Below are some entries. Repeat exactly the lines from the one with "Computed values" through the one with "AlMg2O8Sc3, #166, -, -, r2SCAN+D3(BJ), doubtful, hole", and only those.

(Data items)
-*-*-

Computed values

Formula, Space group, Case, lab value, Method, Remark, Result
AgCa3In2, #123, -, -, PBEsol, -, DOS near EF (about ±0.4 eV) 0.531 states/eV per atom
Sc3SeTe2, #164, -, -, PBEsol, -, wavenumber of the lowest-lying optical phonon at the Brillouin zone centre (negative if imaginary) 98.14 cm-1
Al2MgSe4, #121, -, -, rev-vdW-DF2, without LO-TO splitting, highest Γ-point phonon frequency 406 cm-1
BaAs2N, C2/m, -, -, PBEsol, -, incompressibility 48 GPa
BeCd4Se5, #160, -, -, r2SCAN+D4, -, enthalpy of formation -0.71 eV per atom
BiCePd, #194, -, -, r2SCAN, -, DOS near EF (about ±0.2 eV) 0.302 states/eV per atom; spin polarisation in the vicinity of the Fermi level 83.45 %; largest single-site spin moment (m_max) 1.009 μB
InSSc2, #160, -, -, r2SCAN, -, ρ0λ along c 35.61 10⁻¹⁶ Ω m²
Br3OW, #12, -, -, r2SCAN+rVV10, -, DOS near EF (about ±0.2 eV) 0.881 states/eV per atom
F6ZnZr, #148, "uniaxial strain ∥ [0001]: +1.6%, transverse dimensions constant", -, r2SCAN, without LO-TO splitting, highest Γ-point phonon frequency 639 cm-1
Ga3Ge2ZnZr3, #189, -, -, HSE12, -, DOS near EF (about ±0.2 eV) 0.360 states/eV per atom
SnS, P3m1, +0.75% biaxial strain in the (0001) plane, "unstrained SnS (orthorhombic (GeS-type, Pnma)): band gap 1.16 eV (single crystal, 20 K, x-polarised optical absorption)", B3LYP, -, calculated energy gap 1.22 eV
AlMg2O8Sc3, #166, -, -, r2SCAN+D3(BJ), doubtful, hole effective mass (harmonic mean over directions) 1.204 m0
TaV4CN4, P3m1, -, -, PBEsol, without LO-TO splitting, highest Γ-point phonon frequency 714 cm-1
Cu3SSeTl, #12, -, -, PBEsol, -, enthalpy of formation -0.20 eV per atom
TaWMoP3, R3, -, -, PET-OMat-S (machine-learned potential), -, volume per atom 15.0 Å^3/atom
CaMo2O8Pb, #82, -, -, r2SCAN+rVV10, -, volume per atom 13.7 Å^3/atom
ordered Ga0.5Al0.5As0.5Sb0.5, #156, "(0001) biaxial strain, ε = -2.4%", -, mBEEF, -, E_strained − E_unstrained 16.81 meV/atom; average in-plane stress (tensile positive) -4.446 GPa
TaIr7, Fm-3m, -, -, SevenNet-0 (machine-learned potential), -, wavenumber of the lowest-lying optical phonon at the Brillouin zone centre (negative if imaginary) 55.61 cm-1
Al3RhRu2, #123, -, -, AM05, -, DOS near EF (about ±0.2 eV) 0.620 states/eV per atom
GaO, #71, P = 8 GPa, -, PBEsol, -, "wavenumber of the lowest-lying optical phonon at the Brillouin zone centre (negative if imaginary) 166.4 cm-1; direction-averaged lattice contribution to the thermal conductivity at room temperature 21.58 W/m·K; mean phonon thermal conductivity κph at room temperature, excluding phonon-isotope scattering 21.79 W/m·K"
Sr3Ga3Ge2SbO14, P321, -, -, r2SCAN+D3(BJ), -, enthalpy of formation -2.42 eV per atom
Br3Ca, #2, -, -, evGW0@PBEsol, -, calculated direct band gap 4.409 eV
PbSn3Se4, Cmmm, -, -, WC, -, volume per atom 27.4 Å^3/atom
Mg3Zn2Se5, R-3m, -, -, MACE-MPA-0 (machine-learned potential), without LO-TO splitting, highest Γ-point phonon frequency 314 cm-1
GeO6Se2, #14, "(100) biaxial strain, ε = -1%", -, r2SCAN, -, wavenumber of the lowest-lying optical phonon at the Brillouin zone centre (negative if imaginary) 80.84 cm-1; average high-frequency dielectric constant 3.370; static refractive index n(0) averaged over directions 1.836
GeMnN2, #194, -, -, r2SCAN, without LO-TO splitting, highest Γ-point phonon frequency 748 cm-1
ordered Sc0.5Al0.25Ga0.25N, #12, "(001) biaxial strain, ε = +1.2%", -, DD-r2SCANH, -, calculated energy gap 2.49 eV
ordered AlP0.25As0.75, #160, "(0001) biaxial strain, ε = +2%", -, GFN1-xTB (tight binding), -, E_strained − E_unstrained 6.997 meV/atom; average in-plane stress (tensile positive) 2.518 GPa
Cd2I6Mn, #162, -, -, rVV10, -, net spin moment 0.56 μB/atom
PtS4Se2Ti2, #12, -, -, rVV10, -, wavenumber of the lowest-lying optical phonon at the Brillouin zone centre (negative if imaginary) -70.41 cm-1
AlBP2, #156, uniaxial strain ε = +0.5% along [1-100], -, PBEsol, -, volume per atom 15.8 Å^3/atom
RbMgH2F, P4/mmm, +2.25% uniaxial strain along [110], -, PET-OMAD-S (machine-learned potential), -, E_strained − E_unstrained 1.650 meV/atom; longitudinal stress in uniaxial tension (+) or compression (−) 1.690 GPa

-*-*-

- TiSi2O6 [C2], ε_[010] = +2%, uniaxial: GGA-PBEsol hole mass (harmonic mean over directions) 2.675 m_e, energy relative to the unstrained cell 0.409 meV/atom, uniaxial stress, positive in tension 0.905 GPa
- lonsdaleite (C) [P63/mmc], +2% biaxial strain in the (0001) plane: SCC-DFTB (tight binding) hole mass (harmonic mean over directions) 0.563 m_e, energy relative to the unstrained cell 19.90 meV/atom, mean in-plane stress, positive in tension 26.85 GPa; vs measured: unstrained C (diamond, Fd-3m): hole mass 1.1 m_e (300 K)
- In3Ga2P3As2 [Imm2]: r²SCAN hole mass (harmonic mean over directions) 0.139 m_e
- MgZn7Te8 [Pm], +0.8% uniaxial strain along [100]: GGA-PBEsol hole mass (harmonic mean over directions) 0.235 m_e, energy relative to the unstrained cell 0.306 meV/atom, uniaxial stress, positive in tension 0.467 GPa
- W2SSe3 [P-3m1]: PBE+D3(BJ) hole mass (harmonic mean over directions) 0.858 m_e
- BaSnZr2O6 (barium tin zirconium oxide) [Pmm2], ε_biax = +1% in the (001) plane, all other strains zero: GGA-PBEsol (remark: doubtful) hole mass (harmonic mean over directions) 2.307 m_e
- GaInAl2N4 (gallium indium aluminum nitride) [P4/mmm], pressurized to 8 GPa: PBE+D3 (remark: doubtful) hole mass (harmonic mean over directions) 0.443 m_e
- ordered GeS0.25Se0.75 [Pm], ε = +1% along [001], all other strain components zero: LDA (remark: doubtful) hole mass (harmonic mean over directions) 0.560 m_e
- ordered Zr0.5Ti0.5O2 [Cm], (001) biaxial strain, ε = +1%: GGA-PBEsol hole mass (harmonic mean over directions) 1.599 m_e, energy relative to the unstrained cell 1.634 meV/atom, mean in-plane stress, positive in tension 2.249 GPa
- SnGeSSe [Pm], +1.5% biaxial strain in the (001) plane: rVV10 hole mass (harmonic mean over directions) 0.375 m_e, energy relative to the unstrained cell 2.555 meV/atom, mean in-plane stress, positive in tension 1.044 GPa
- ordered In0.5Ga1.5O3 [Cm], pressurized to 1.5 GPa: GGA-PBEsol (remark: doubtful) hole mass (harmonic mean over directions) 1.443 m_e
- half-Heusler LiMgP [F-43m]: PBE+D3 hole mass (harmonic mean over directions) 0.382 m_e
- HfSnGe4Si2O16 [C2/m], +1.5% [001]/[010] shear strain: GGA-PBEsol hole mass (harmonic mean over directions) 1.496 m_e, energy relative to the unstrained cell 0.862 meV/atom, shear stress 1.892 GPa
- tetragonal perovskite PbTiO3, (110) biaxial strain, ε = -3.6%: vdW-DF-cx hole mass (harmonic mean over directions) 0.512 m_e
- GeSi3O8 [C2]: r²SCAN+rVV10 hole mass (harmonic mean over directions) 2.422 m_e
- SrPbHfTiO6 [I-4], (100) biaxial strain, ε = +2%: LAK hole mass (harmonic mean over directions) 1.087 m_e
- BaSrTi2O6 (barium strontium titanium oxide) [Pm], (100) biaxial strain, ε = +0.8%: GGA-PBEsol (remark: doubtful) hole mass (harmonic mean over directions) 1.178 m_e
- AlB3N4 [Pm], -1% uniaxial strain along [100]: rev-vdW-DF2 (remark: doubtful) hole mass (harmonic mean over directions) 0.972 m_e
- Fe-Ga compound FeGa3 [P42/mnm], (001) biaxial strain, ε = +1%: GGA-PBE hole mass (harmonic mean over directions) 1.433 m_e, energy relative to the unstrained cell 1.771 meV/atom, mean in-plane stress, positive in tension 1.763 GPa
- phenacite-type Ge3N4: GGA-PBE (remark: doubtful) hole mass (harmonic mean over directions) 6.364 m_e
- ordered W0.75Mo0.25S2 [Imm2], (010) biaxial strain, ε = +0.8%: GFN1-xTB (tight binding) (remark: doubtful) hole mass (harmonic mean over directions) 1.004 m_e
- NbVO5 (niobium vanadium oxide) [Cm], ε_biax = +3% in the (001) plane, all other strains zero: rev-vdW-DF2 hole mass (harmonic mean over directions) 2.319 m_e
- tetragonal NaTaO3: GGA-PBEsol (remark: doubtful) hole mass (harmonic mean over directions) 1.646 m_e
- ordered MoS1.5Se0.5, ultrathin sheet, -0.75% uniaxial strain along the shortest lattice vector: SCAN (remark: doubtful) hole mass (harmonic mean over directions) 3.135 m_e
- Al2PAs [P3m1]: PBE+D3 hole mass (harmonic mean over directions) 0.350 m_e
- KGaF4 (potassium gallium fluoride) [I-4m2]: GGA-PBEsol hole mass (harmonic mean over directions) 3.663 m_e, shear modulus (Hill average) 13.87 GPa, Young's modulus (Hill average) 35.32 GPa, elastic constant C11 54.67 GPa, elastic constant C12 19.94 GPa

-*-*-

### EXERCISE SOLUTION
Computed values

Formula, Space group, Case, lab value, Method, Remark, Result
AgCa3In2, #123, -, -, PBEsol, -, DOS near EF (about ±0.4 eV) 0.531 states/eV per atom
Sc3SeTe2, #164, -, -, PBEsol, -, wavenumber of the lowest-lying optical phonon at the Brillouin zone centre (negative if imaginary) 98.14 cm-1
Al2MgSe4, #121, -, -, rev-vdW-DF2, without LO-TO splitting, highest Γ-point phonon frequency 406 cm-1
BaAs2N, C2/m, -, -, PBEsol, -, incompressibility 48 GPa
BeCd4Se5, #160, -, -, r2SCAN+D4, -, enthalpy of formation -0.71 eV per atom
BiCePd, #194, -, -, r2SCAN, -, DOS near EF (about ±0.2 eV) 0.302 states/eV per atom; spin polarisation in the vicinity of the Fermi level 83.45 %; largest single-site spin moment (m_max) 1.009 μB
InSSc2, #160, -, -, r2SCAN, -, ρ0λ along c 35.61 10⁻¹⁶ Ω m²
Br3OW, #12, -, -, r2SCAN+rVV10, -, DOS near EF (about ±0.2 eV) 0.881 states/eV per atom
F6ZnZr, #148, "uniaxial strain ∥ [0001]: +1.6%, transverse dimensions constant", -, r2SCAN, without LO-TO splitting, highest Γ-point phonon frequency 639 cm-1
Ga3Ge2ZnZr3, #189, -, -, HSE12, -, DOS near EF (about ±0.2 eV) 0.360 states/eV per atom
SnS, P3m1, +0.75% biaxial strain in the (0001) plane, "unstrained SnS (orthorhombic (GeS-type, Pnma)): band gap 1.16 eV (single crystal, 20 K, x-polarised optical absorption)", B3LYP, -, calculated energy gap 1.22 eV
AlMg2O8Sc3, #166, -, -, r2SCAN+D3(BJ), doubtful, hole effective mass (harmonic mean over directions) 1.204 m0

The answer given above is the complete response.